This year, I decided I really want to get my flexibility and at least some of my strength back, so I signed up for the gymnastics class. I've had other gymnast friends tell me it's awesome, so I decided to give it a try. So twice a week, I head down to the gym and work out for an hour. Granted, 2 hours a week is nothing to the 20 hours I was putting in before, but seeing as my body still bares the scars of a gymnast (worn out ankles, knees, hips, shoulders, etc.), it's all good. The class is great because while the coaches (one of whom has been here since my dad was on the team 20 years ago) introduce basic skills to the other girls, I get to do my own work-out and help spot and teach skills.
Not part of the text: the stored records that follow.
ML-r2SCAN meta-GGA gives VTaO₅ (space group Pnma, #62) a Poisson's ratio (μ) of 0.328.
GaN/Mg0.125Cd0.1875Zn0.6875O on GaN(0001) was studied in ML-HSE06 + spin-orbit coupling (remark: this method failed a lab check), where its valence band offset of GaN with respect to Mg0.125Cd0.1875Zn0.6875O equals -0.07 eV.
Fm-3m SnTe(111) deposited on Fm-3m Cu(111), lattice match 3 was studied in ML-r2SCAN+rVV10 (remark: this method failed a lab check), where its work of separation W_sep equals 1.26 J/m².
Within ML-DFT-HSE06, NSbTe2 [R-3m, No. 166] is found to have an estimated electronic band gap of 0.08 eV.
a Pnma NiGe(001) contact to C2/m Y2Si2O7(110) was studied in ML-r2SCAN+rVV10 with HSE06 band edges (remark: this method failed a lab check), where its electron barrier height equals 2.21 eV.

Predictions of a model fitted to DFT for possibly hypothetical materials (not calculations):

Calculations on Fe2ScSbS5 (P4/m) with ML-DFT-r2SCAN yield an electronic permittivity by r2SCAN of 11.4. With ML-r²SCAN+rVV10 with HSE06 band edges, we obtain for monolayer SnS2 on MoSi2(110) (remark: this method failed a lab check) an electron barrier of 0.32 eV. Calculations on a (0001) slab of Na4CI3 (R-3m) with ML-DFT-r2SCAN yield a surface energy of 0.12 J/m². Calculations on Tb5Ni4Sn3SbAs3 (P4mm) with ML-DFT-r2SCAN (remark: 4f levels left out) yield a predicted band gap of 0.00 eV. With ML-r²SCAN+rVV10, we obtain for tetragonal CaWO4(001) deposited on cubic BaS(100) (remark: this method failed a lab check) a work of separation of 0.52 J/m². Calculations on Lu2Na6Ge6O17 (Cm) with ML-DFT-r2SCAN yield a shear modulus of 40.7 GPa. With ML-HSE06 + spin-orbit coupling, we obtain for SiGe (Ge content 43.75%)/Hg0.3125Zn0.6875S0.0625Se0.9375, pseudomorphic on Si0.8125Ge0.1875(110) (remark: this method failed a lab check) a hole barrier from the first layer into the second of 0.48 eV. With ML-HSE06 + spin-orbit coupling, we obtain for GaSb/Hg0.0625Zn0.8125Mg0.125Te, pseudomorphic on InP(110) (remark: this method failed a lab check) an electron barrier from the first layer into the second of 0.39 eV. Calculations on hexagonal MoS2(0001) deposited on rhombohedral RbTmS2(10-14) with ML-r²SCAN+rVV10 (remark: this method failed a lab check) yield a work of separation of 0.34 J/m². Calculations on a C dopant on an O site in Ag2NbO6As (P-1) with ML-DFT-HSE06 (remark: further charges may be stable) yield a transition level above valence band (0/-1) of 1.87 eV. Calculations on LaCsF4 (Pmma) with ML-DFT-r2SCAN yield a formation energy of -3.88 eV per atom. With ML-DFT-HSE06, we obtain for the (103) surface of Mg2ThS4 (Imma) (from the bulk band edges) an ionization energy of 6.51 eV. Calculations on InAs/In0.625Ga0.375As0.4375Sb0.5625, pseudomorphic on InAs(001) with ML-HSE06 + spin-orbit coupling (remark: this method failed a lab check) yield a hole barrier from the first layer into the second of -0.47 eV. Calculations on AlLuBa3O6 (I-43m) with ML-DFT-r2SCAN yield a bulk modulus of 102 GPa. With ML-r²SCAN+rVV10 with HSE06 band edges, we obtain for Zn(0001) on SnO(001) (litharge structure) an electron barrier of -0.27 eV. With ML-DFT-r2SCAN, we obtain for CuMgS2 (Pnnm) (at 300 K) an isotopically pure lattice thermal conductivity of 4.7 W/(m K).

It's a lot of fun, and it's amazing the things my muscles remember. And all those muscles I forgot I had are starting to emerge from their dormant state.
This week, I started getting back my momentum on bars to where I could put skills together and actually do my old routines (minus the fly-away layout dismount....that's coming...hopefully). It's thrilling. And then I ripped, aka: the callouses on my palms ripped off. Woot. But it's all part of being a gymnast, and heaven knows I've missed it.
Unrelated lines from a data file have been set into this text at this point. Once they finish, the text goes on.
Estimates, from a fitted model

# ML-estimated Poisson ratio; ML-estimated Debye temperature Θ_D [K]; ML-estimated formation enthalpy [eV/at.]
LaPr2NbO7, 0.27 407 -3.56
Sm2Re2O7, 0.30 433 -2.69
Mg1.3H2Sn1.7, 0.28 271 -0.08
Ni4Ag3, 0.34 303 0.11
cubic GdSi0.22Rh3C0.78 (Pm-3m, #221), 0.33 323 -0.63
AuAl0.4In0.6, 0.37 180 -0.32
RbInSe, 0.28 157 -0.83
RuNi3W2, 0.31 409 -0.08
SnCd, 0.42 132 -0.01
DyH3 (dysprosium trihydride), 0.23 428 -0.63
Si0.97Sn0.03C4N4H10, 0.28 301 -0.11
Al3HoGa4O12, 0.29 633 -2.93
H6C3O0.2S0.8N2, 0.30 300 -0.05
cubic Eu0.9La0.1 (Im-3m, #229), 0.20 121 -0.10
Ni0.9Ir0.1, 0.31 420 -0.01
Ta2AlB2, 0.21 518 -0.65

Estimates, from a fitted model

Columns: ML-estimated elastic constant C11 [GPa]; ML-estimated formation enthalpy [eV/atom]; ML-estimated θ_D [K]; ML-estimated modulus of rigidity [GPa]; ML-estimated bulk modulus [gigapascals]
Nb1.03Co1.97: 330, -0.18, 455, 105, 225
cubic Cr0.98Mn0.02 [Im-3m, cubic]: 340, 0.06, 609, 114, 153
Sr3Ta2CoO9: 250, -3.08, 424, 76, 157
Pt3Au: 300, 0.04, 224, 61, 253
Re0.72Mo0.28: 519, 0.03, 357, 134, 333
Ga2Sn3: 76, -0.04, 213, 23.4, 52
tetragonal OsF2 [P4_2/mnm, tetragonal]: 160, -1.26, 260, 34.1, 113
Ta0.3Ti0.7C0.91: 551, -0.97, 735, 208, 266
KCl0.58Br0.42: 38, -2.17, 200, 8.7, 17.2
Na14Si3Se13: 39, -1.18, 218, 11.0, 24.2
Co2O3: 390, -1.27, 619, 113, 236
TbH3: 170, -0.63, 430, 53, 85
EuNi: 72, -0.21, 184, 19.6, 42.9
K3MgB3IrF18: 39, -2.91, 250, 11.5, 20.6
MgBi2O4: 90, -1.73, 273, 33.4, 59
In0.22Ir2V1.78: 410, -0.42, 361, 115, 262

Last night, I remembered I'd written a couple "essays" about my gymnast days. This first one, I wrote when I was 15 about the time I won gold on floor for my level 6 routine when I was 10 or 11. It's not the best writing sample ever (I hadn't developed my "voice" yet), but it sure brings back the memories. Enjoy. :)
Floor
A thick slab of concrete forms the
foundation. Next, a layer of cheap plank-wood. Next, hundreds of stiff, metal
springs fitted into little grooves carved into the layer of the plank-wood,
threaded through with a year’s worth of dust, garbage, and lost socks. Over
these lies another layer of plank-wood, and then a layer of foam padding three
inches thick. And over it all, over the concrete, over the wood, over the springs,
over the foam, over the dust, the monstrous blue carpet waits for a gymnast.
A border of
white tape runs around the edge of the carpet, limiting the dimensions to about
40 × 40 feet, or to be exact, 12 × 12 meters. The tape symbolizes a barrier;
one toe out of line and the score starts dropping.
The carpet
itself? One word. Disgusting. Stains from sweat, tears, blood, vomit, stains
everywhere. Once downy soft and bright
blue, the shag pile is now matted and greasy. In the far corner a perpetually
damp area rots underneath a drippy swamp-cooler. During the hot summers,
gymnasts discreetly congregate in this area, despite the coaches’ glares, cooling
down between events. It’s probably full of some deadly mold now. The strange stench
of the thick, heavy carpet is impossible to forget, especially after spending
hours hyper-extending my hips in over-splits with my face smashed into the
carpet. It’s bitter and musty from all the chalk in the air. It tastes that way
too. Bitter.
Along the
wall to the right extends a row of mirrors, ten feet tall and longer than the
carpet. They are there to show me what I do wrong. Smiley-face stickers from the littlest
gymnasts stick to the mirror. They mock me and my imperfect routines.
A spring-board
is overturned off to the side, representing the weeks Skyler and I spent
learning aerials. Perfect. Consistent. I
hated those mirrors.
The clutter
is permanent. Foam cubes, leftover from an earlier game of foam tag, sit next
to someone’s discarded ankle brace and bloody grips. A popped ice pack sits
next to the wall, oozing goo. One more stain.
But
honestly, who cares? It is Floor, one of the four events gymnasts devote their
lives to. It is a dance so precise that a tenth of a point could be the
difference between first place and defeat.
Ignore the exhaustion.
I can’t breathe!
Just run.
Last tumbling pass. Round-off back-handspring back-tuck.
Stick it.
Pose.
One…Two…Three…Now I can breathe.
In the
corner a big red, white, and blue box with different levels places the winners.